Opposition Used to Support Reforms
In fact, prior to the formation of the current government, several opposition leaders, including Yair Lapid, Avigdor Liberman and Gideon Sa’ar, have all spoken out in favor of judicial reform.
Yet once it was Netanyahu and a right-wing coalition that had both the votes and motivation to advance the overdue reforms, the very same policy that opposition leaders previously extolled was now un-kosher.
And since the initiators of judicial reform—right-wing, traditional and religious parties—were now in the driver’s seat, the opposition gave up on its previous reform-minded principles to protest the reforms with every ounce of their being.

Campaign to Paralyze the Country
While most of the protesters are typical law-abiding Israelis who care deeply for the state and its future, the organizers of the protest movement have demonstrated a willingness to tear the country to shreds while blaming all the damage—direct and collateral—on Netanyahu and his coalition partners.
Under coordination with Lapid, failed former Prime Minister Ehud Barak and an Israeli media industry hungry to push Netanyahu from office, pressure has been leveled on the government to drop the reform package by the Biden administration, American Jewish organizations and leaders, high-tech investors, international credit agencies and other entities.
Simultaneously, the opposition organized an extremely well-funded protest movement complete with the consistent unleashing of new organizations and campaign slogans printed on billboard-size signage, as well as costumes aimed at feeding headlines and photo captions for the domestic and international media.

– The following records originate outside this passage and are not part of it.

Calculated properties

## B2 NiMn (space group Pm-3m, #221), Va(Mn)⁰, supercell size: 32 atoms
r²SCAN results
density of states within about 0.4 eV of the Fermi energy: 0.337 states/eV per atom
spin polarisation of the electronic states near the Fermi level: -7.96 %
net spin magnetization integrated over the cell: 71.8 μ_B
largest local magnetic moment (spin contribution): 3.834 μ_B

## PtCuAl3 (space group P3m1), neutral N interstitial, 30-atom cell
PBE results
density of states within about 0.4 eV of the Fermi energy: 0.203 states/eV per atom

## BaN2 (space group C2/c, #15)
LDA results
density of states within about 0.4 eV of the Fermi energy: 0.507 states/eV per atom

## ordered Ta0.5Nb0.5C (space group P-3m1, #164)
RPBE results
density of states within about 0.4 eV of the Fermi energy: 0.427 states/eV per atom

## TiTa2NbC4 (space group R3m, #160), Va(Nb)⁰, supercell size: 32 atoms
PBE results
density of states within about 0.4 eV of the Fermi energy: 0.281 states/eV per atom

## MoN (space group P63/mmc)
r²SCAN results
density of states within about 0.4 eV of the Fermi energy: 0.413 states/eV per atom

## Sc4Ir7Si6 (space group Im-3m, #229)
r²SCAN results
density of states within about 0.4 eV of the Fermi energy: 0.394 states/eV per atom

## Sr2CuO2Br2 (space group I4/mmm, #139), S(Br), 1 out of 10
PBE+D3(BJ) results
density of states within about 0.4 eV of the Fermi energy: 0.177 states/eV per atom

Protesters have repeatedly blocked highways and set fires on them, as well as Ben-Gurion International Airport, much to the chagrin of residents and tourists who have been caught in now-regular traffic jams over and above the ones that existed already.
Pre-Conceived Agenda
While the anti-reform protest appeared to be a genuine movement, Barak had spoken of his agenda to overthrow Netanyahu using the tools he is now employing long before judicial reforms ever rose to the top of the policy agenda. Barak, who has documented ties to American accused pedophile Jeffrey Epstein, was one of the shortest-serving prime ministers in Israeli history. He was permitted by the courts to negotiate a failed land giveaway to the Palestinian Authority even after he lost his governing coalition—just one example of how the Supreme Court has historically protected left-wing policies even when such circumstances could have otherwise been deemed “unreasonable.”
Barak’s colleague, Lapid, said from the moment that he was thrown from the temporary prime-minister seat he briefly held that the incoming coalition would face an opposition unlike any other that had ever been seen in Israeli history and that the anti-Netanyahu protests he led during successive election campaigns would be just a taste of what was soon to come.

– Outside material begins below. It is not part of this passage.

{"formula": "triclinic La6SiGe2Se3", "sg": "P-1, #2", "case": "P_Ge defect, 1 in every 6 substituted", "xc": "GAM", "remark": "doubtful: it includes the strain energy of another functional's geometry", "ΔE_sub [eV]": -1.83}
{"formula": "tetragonal Hf2Sb", "sg": "I4/mmm, #139", "xc": "optB88-vdW", "DOS near EF (about ±0.4 eV) [states/eV per atom]": 0.699}
{"formula": "La3RhPt2Sn3", "sg": "P-62m", "case": "(10-10) surface, 19.7 Å film", "xc": "HSE06", "DOS near EF (about ±0.2 eV) [states/eV per atom]": 0.286}
{"formula": "tetragonal Co8In (001)", "sg": "I4/mmm, #139", "case": "thickness t = 7.1 Å", "xc": "r2SCAN", "DOS near EF (about ±0.2 eV) [states/eV per atom]": 0.736, "spin polarisation in the vicinity of the Fermi level [%]": -49.88, "largest local magnetic moment (spin contribution) [Bohr magnetons]": 1.998}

In the process, Lapid, Barak and others have insidiously claimed that it is Netanyahu who is leading the nation to civil war over reforms that a plurality of Israelis understood as necessary.
Worst Domestic Crisis? Look back
Today, many are claiming that the current domestic policy crisis is the worst Israel has ever faced.
Such claims are made nearly 30 years after a left-wing government railroaded through the Oslo Accords aimed at reducing Israeli sovereignty in Judea and Samaria, and granting a P.A. led by arch-terrorist Yasser Arafat a state in the Jewish people’s biblical heartland. Such claims are also made nearly 18 years to the day after the Israel Defense Forces were forced to evacuate 8,500 tax-paying citizens from 21 established Jewish communities in Gush Katif and fully withdrew from the Gaza Strip.